A recent New York Times’ article told of a Honduran woman’s journey to the United States.

Lydda Gonzalez, a sewing machine operator in a Honduran sweatshop, said she and many other Hondurans endure harsh working conditions making shirts for rap star P. Diddy’s “Sean John” fashion company for 15 cents per hour.

Gonzalez’s story is nothing new. American corporations have long exploited immigrants and foreign workers. Trece Lunas Arts Collective’s production “Ku Klux Kumbia” depicts the struggle of one immigrant to assimilate into U.S.

society.

Basilio (Allen Malicsi) is an immigrant who dies along with his girlfriend while illegally crossing the U.S. border in a search for better opportunities. Following death, Basilio’s spirit remains suspended in a kind of purgatory or limbo. If he plays his cards right, he can sign a contract with the devil and get his soul back. To accomplish this, he must compete in “The Kumbia Limbo Show: Gigantic Inferno.”

Mamasita (Silvia Pontaza), the show’s host, decides that Basilio needs a more exotic name.
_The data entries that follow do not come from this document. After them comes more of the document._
Compound & System & Theory & Remark & Result \\
\hline
amorphous InGaZnO4 & In atom (bonded to 5 O; 3.51 Å from the defect) at interstitial H (charge -1; as H on metal; nearest metals Ga at 1.6 Å, Ga at 2.1 Å, Zn at 3.3 Å, In at 3.3 Å and Ga at 3.3 Å) & r²SCAN & not checked against measurements; a learned potential made the glass; usually not the lowest form at this charge; without the cell's charged background, about 0.2 eV higher per unit of positive charge; with the core hole its sign may differ & initial-state In 1s binding-energy shift (relative to its element's mean in the defect-free film) 0.12 eV; initial-state In 1s binding-energy shift (relative to the same atom without the defect) 0.06 eV \\
a-InGaO (In:Ga = 2:1) & O atom (bonded to 2 In and 2 Ga; 2.71 Å from the defect) at an O vacancy (charge 0; the missing O was bonded to 1 In and 2 Ga; nearest metals Ga at 2.0 Å, In at 2.1 Å, Ga at 2.3 Å, In at 2.4 Å and In at 3.2 Å) & HSE06 on r²SCAN geometries & such values missed their lab check; a learned potential made the glass & quadrupole coupling C_Q of ¹⁷O 3.90 MHz \\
Computed values

| compound | space group | functional | average linear thermal expansion coefficient at 300 K (HSE06, full QHA) [×10⁻⁶ K⁻¹] |
|---|---|---|---|
| MgZr$_{2}$O$_{5}$ | Cmcm | fully quasi-harmonic phonons in HSE06 (with r2SCAN's k-mesh correction) | 6.3 |
| GeSi$_{7}$ | P-43m | fully quasi-harmonic phonons in HSE06 (with r2SCAN's k-mesh correction) | 3.0 |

Now dubbed “Perro” (short for “The Immigrant Dog”), he must deceive his KKK opponent, Strom Thurmond (Paulino Brenner), for his chance to sign the contract.
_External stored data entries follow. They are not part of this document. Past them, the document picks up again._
Computed values

| Formula | Space group | Case | Method | Remark | Result | expt. |
|---|---|---|---|---|---|---|
| LaAu2Zn3 | P6/mmm | - | DFT-PBEsol | without LO-TO splitting | highest Γ-point phonon frequency 202 cm⁻¹ | - |
| NiCuAl | Cmcm, no. 63 | - | DFT-PBEsol | without LO-TO splitting | highest Γ-point phonon frequency 344 cm⁻¹ | - |
| K2CdBr4 | C2/m, no. 12 | - | vdW-DF2 | - | conduction-band effective mass 0.35 m0 | - |
| La3Pb2Ga | P-3m1, no. 164 | - | DFT-PBEsol | - | formation energy per atom -0.53 eV atom⁻¹ | - |
| Gd2MnNi2 | Immm | - | DFT-PBEsol | - | volume per atom 17.7 Å3/atom | - |
| BeHg3S2Se2 | Fmm2, no. 42 | (001)-plane biaxial strain: -1% | SevenNet-0+D3(BJ) (machine-learned potential) | - | volume per atom 23.6 Å3/atom | - |
| HfAg5 | P4/mmm | - | DFT-r2SCAN | - | theoretical density 11.06 g cm⁻³; average nearest-neighbour interatomic distance 2.900 Å; cell parameter a 2.976 Å; cell parameter along the c axis 12.17 Å; mean distance between the hafnium site and the 12 closest atoms 2.989 Å | - |
| NdNiSi3 | I4mm, no. 107 | - | PBEsol+U | - | net magnetization 0.61 μB per atom | - |
| RhCu3 | Pmm2, no. 25 | - | AM05 | - | volume per atom 12.0 Å3/atom | - |
| InGaSeTe | P3m1 | -1% biaxial strain in the (0001) plane | DD-r2SCANH+SOC | - | calculated band gap Eg 0.98 eV | - |
| Ti2CoGa3 | P4/mmm, no. 123 | - | DFT-PBEsol | - | volume per atom 13.9 Å3/atom | - |
| TiCoPtGa | I-4m2, no. 119 | under 2 GPa | TM | - | electronic DOS in a window of about ±0.2 eV centered on the Fermi energy 0.336 states/eV per atom; average vF 2.375 10⁵ m/s | - |
| Cu2InGaO4 | C2/m | - | LDA+U | - | conduction-band effective mass 0.39 m0 | - |
| NaNbO3 | R3m, no. 160 | - | r2SCAN+D3(BJ)-ATM | - | frequency of the highest optical mode at Γ in the computed cell 956.5 cm⁻¹ | - |
| Cd3PClI2 | Pm, no. 6 | - | DFT-r2SCAN | - | volume per atom 35.0 Å3/atom | - |
| BeCd4Se3Te2 | Imm2, no. 44 | - | DFT-PBEsol | without LO-TO splitting | highest Γ-point phonon frequency 435 cm⁻¹ | - |
| SrNiSeO6 | P312, no. 149 | under 6 GPa | DFT-r2SCAN | - | cell parameter a 4.789 Å; cell parameter along the c axis 5.304 Å; theoretical density 5.064 g cm⁻³; average nearest-neighbour interatomic distance 1.864 Å; shortest Ni nearest-neighbour distance 1.843 Å; maximum first-shell Ni–neighbour separation r_max 1.843 Å | - |
| Cd4SSe2Te | Cmmm, no. 65 | - | DFT-r2SCAN | - | volume per atom 23.5 Å3/atom | - |
| MoRh2 | Cmcm, no. 63 | constrained to the MoPd2 lattice | optB88-vdW | - | electronic DOS in a window of about ±0.2 eV centered on the Fermi energy 1.050 states/eV per atom | - |
| Ga2AlPBi2 | Imm2, no. 44 | - | PET-OMAD-S (machine-learned potential) | - | VRH shear modulus G 22.71 GPa; Hill-averaged Young's modulus 59.20 GPa; isotropic Poisson ratio (VRH) 0.303; longitudinal wave speed cL in a polycrystal 3.596 km s⁻¹; transverse sound velocity vt of the polycrystalline aggregate 1.910 km s⁻¹; θD^el 210.9 K | - |
| GdHAt2 | P63/mmc | on the lattice of LuHAt2 | MGGAC | - | largest on-site spin moment 6.836 μ_B | - |
| HfSnO4 | Cmmm, no. 65 | (100)-plane biaxial strain: -1.5% | DFT-r2SCAN | - | volume per atom 12.0 Å3/atom | - |
| orthorhombic YInO3 | - | under 6 GPa | HISS+SOC | - | volume per atom 12.3 Å3/atom | YInO3 (P63cm) at ambient pressure: volume 13.86 Å³/atom (diffraction) |
| SrCaSF2 | I4mm, no. 107 | 1/1 superlattice | r2SCAN+D4 | - | static dielectric constant κ 13.8 | - |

* carborundum (Imm2, No. 44), at 2 GPa: r2SCAN longest C–X distance (X = first-shell neighbor) 1.622 Å, change in cell volume -1.011 %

First-principles data

According to DFT-PBEsol, a neutral Fe antisite on the Li site in Li₂FeCl₄ (lithium iron(II) chloride) in #65 (simulation box of 28 atoms) has an average outward displacement of the defect's nearest neighbors of -0.071 Å and a max. displacement of host atoms of 0.196 Å.
According to DFT-PBEsol, the (10-10) surface of Sc2YN3 in P-3m1 (8.5 Å film) has a γ_surf of 3.1 J m⁻².
According to DFT-HSE06, a (001)-cut slab of YSb (yttrium antimonide) (about 9 Å thick, with lanthanum in place of the outermost yttrium) (remark: doubtful: the step to a band edge, which was taken from another method's bands, may not hold here) has a computed VBM–CBM gap of 0.0 eV.
At the HSE06@PBE level, a neutral missing O atom (6-fold site) in BaPbZr₂O₆ in #38 (simulation box of 30 atoms) shows a computed maximum gap around the Fermi energy of 3.702 eV.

PET-OMat-S (machine-learned potential) gives Ti2WIn [P4/mmm] (uniaxial ε_[110] = +3%, ε⊥ = 0) an energy relative to the unstrained cell of 11.81 meV/atom and a uniaxial stress, positive in tension of 6.844 GPa. DFT (r2SCAN) predicts that rubidium hexachloroplumbate [P-3m1] has a volume of 30.2 Å³ per atom. Experimentally, Rb2PbCl6 (Fm-3m) has a volume of 29.43 Å³/atom (diffraction). optB88-vdW+U predicts that LuAuO2 [P63/mmc] has a hole mass (harmonic mean over directions) of 0.744 m_e. hybrid DFT (HSE06) gives SrAg2O2 [P-3m1] a volume of 16.0 Å³ per atom. DFT (r2SCAN) predicts that YAuZnAl2 [I4mm] (on the lattice of YCuZnAl2) has a resistivity times mean free path, ρλ (along c) of 14.06 10⁻¹⁶ Ω m². AM05 gives CdYZn4 [P6/mmm] an energy of formation of -0.25 eV per atom. SCAN+rVV10 gives Sn3As2P [C2/m] (remark: doubtful: the gap is so narrow that the bands may be inverted) a hole mass (harmonic mean over directions) of 0.140 m_e. MACE-MPA-0 (machine-learned potential) predicts that ordered Ga0.25Sc0.25In0.5N [Cmmm] has a volume of 11.9 Å³ per atom.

Director Emiliano Silva provides characters that play with stereotypes of corporate Americans and Latinos.

For example, after Perro defeats Strom Thurmond, he proceeds to thank his father for showing him how to pick pockets and his grandma for teaching him how to avoid paying taxes.
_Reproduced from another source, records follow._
DFT results

- Ir2NiSi4Ta in No. 6: PW91 average DOS within approximately ±0.2 eV of the Fermi level 0.428 states/eV per atom
- AlO6Y3 in No. 8, (001) in-plane biaxial strain of +1.2%: PBEsol (remark: doubtful) hole effective mass (harmonic mean over directions) 2.931 m₀
- BGaP2 in No. 160, (0001) in-plane biaxial strain of -4.5%: PET-OMat-S+D3(BJ) (machine-learned potential) min. optical phonon freq. at Γ (imag. as negative) 131.2 cm-1
- Cl2Li5PS4 in No. 38: PBE hole effective mass (harmonic mean over directions) 1.497 m₀
- Ge2SeSn2Te3 in No. 8, uniaxial strain ε = +1.5% along [001]: r2SCAN electron effective mass 0.18 m₀
- ordered Ge2.5Si0.5N4 in No. 166, (0001) in-plane biaxial strain of -1.6%: PBEsol V/N 9 Å3/atom
- TiSiO4 (titanium orthosilicate) in No. 65: PBE (remark: doubtful) min. optical phonon freq. at Γ (imag. as negative) 25.90 cm-1, direction-averaged optical dielectric constant 5.748
- Cd4HgS2Te3 in No. 8, under biaxial strain of +2% in the (100) plane, other dimensions fixed: PBE average in-plane normal stress (+ tensile, − compressive) 1.672 GPa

Nb₄TaVC₂N₄ (space group Cm, No. 8), +2% strain applied along the [100] axis by DFT (LDA) => density of states within about 0.4 eV of the Fermi level 0.494 states/eV per atom
δ-molybdenum mononitride (space group P6₃mc, No. 186), -2% strain applied along the [0001] axis by DFT-r2SCAN (remark: doubtful: the average over energy may be far from the value at the Fermi level itself, and can even change the other way) => density of states within about 0.4 eV of the Fermi level 0.353 states/eV per atom
W₂TaMoP₄ (space group P6̄m2, No. 187) by revPBE => density of states within about 0.4 eV of the Fermi level 0.403 states/eV per atom
TaSi₂C₃ (space group P3m1, No. 156), -0.8% equibiaxial strain in (0001) by DFT-PBEsol => density of states within about 0.4 eV of the Fermi level 0.217 states/eV per atom, energy relative to the unstrained cell 2.196 meV/atom, mean in-plane stress, positive in tension -3.725 GPa
ZnCuRh₄O₈ (space group F4̄3m, No. 216), -3.6% biaxial (111) strain at constant perpendicular cell length by PBE+U => density of states within about 0.4 eV of the Fermi level 0.381 states/eV per atom, energy relative to the unstrained cell 37.90 meV/atom, mean in-plane stress, positive in tension -15.62 GPa
Ta₂Nb₂ZrMoN₆ (space group P6̄, No. 174), in the unit cell of Ta₂Nb₂VMoN₆ by DFT-r2SCAN => density of states within about 0.4 eV of the Fermi level 0.108 states/eV per atom
W₄As₃Te₂Br₃ (space group Pm, No. 6) by PBE+D3(BJ) => density of states within about 0.4 eV of the Fermi level 0.504 states/eV per atom
antiperovskite Mn₃ZnC (space group Pm3̄m, No. 221), FM spin arrangement by LAK => density of states within about 0.4 eV of the Fermi level 0.388 states/eV per atom, spin polarisation near the Fermi level -7.91 %, largest spin moment on one atom 3.372 μB; vs experimental value: Mn3ZnC (Pm-3m): ordered moment = 1.3 μB (powder, for Mn, 295 K, neutron diffraction)
RhIr₃O₈ (space group Cmmm, No. 65), [001]–[010] shear strain: +1.12% by DFT-PBEsol => density of states within about 0.4 eV of the Fermi level 0.479 states/eV per atom, energy relative to the unstrained cell 0.458 meV/atom, shear stress 1.226 GPa
Ca3MnReSe7 (space group I4mm) by DFT-PBEsol => density of states within about 0.4 eV of the Fermi level 0.512 states/eV per atom, spin polarisation near the Fermi level -6.01 %, largest spin moment on one atom 3.501 μB
Mg₁₄AlSb (space group P6̄m2, No. 187), -1.2% equibiaxial strain in (101̄0) by DFT-r2SCAN => density of states within about 0.4 eV of the Fermi level 0.360 states/eV per atom
Ni4Bi3Sb (space group P-6m2) by DFT-r2SCAN => density of states within about 0.4 eV of the Fermi level 0.573 states/eV per atom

Perro’s self-parody represents what “Ku Klux Kumbia” seems to strive for.

By setting many disparate stereotypes in play against each other, the audience is forced to confront the politics of the issues at hand.

In “The Limbo Show” fight scene, Strom Thurmond grabs hold of Perro and calls him “sub-human excrement.” In one foul swoop, viewers are faced with white America’s prejudice against immigrants. In addition, Thurmond, unable to make a break from his earthly political roots, also doubles as a conservative mouthpiece. “I got used to those liberal bastards taking away my right to go around shooting people of color,” says Thurmond, satisfied with a new conceal-and-carry law. Here, the characters are not the priority, but the brashness of the ideas they represent is.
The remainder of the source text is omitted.